### How to complete this task:
Every line with the word "thickness" in it should be extracted from the data that follows.

Collection entries:
---*---

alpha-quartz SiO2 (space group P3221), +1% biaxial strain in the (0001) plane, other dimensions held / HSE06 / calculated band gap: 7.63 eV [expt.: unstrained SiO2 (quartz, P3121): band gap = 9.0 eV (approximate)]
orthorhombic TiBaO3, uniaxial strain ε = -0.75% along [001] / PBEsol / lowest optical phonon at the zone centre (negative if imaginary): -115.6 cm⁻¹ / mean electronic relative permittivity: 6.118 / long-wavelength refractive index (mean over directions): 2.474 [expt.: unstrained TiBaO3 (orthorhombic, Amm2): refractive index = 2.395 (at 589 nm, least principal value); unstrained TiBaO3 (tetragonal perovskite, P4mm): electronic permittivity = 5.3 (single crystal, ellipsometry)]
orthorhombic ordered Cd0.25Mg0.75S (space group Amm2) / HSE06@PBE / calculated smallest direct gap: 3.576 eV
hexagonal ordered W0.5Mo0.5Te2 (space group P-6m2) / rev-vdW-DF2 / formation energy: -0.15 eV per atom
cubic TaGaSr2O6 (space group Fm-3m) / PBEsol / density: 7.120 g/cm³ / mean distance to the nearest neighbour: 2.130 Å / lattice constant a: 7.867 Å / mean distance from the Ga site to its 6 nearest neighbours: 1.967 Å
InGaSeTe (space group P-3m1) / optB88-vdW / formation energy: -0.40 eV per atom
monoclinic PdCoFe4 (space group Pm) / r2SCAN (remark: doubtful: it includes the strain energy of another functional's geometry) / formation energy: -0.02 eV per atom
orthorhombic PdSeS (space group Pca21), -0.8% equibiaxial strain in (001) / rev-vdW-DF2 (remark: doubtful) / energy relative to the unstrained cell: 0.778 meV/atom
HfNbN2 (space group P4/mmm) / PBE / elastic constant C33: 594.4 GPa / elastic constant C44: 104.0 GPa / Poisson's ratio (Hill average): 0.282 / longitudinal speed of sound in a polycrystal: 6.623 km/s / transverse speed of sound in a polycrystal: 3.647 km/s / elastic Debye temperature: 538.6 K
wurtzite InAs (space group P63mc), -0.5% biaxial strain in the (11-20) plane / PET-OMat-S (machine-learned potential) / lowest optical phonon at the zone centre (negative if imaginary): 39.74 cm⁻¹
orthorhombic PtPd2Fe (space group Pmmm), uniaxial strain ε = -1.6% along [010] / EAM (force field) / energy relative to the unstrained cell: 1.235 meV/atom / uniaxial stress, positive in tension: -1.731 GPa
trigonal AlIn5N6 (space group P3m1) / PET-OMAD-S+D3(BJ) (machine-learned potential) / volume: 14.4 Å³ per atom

---*---

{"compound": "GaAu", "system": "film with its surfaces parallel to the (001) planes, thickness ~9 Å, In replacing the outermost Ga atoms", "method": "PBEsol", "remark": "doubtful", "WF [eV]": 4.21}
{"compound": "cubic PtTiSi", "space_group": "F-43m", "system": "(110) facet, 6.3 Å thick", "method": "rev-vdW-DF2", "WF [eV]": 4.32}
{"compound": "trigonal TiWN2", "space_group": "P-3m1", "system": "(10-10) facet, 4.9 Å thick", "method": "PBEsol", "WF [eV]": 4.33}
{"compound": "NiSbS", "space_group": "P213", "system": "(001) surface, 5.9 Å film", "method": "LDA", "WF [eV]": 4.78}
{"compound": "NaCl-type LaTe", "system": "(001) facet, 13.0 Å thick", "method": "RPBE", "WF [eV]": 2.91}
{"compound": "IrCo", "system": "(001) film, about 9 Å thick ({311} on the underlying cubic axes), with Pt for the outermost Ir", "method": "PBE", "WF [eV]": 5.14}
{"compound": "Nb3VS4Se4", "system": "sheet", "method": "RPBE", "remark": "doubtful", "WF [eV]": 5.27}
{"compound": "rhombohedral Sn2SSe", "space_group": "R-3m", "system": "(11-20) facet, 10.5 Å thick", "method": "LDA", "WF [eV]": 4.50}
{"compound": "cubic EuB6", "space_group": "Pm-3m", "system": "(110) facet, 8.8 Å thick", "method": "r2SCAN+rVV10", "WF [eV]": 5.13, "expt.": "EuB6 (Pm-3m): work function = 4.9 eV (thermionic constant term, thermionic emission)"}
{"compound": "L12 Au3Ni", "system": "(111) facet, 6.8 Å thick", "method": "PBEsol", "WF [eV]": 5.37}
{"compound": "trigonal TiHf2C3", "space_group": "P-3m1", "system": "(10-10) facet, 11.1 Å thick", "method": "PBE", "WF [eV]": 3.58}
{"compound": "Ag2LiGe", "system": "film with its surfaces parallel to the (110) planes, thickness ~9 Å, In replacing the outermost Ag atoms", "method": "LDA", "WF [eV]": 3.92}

---*---

### Answer space:
{"compound": "GaAu", "system": "film with its surfaces parallel to the (001) planes, thickness ~9 Å, In replacing the outermost Ga atoms", "method": "PBEsol", "remark": "doubtful", "WF [eV]": 4.21}
{"compound": "Ag2LiGe", "system": "film with its surfaces parallel to the (110) planes, thickness ~9 Å, In replacing the outermost Ag atoms", "method": "LDA", "WF [eV]": 3.92}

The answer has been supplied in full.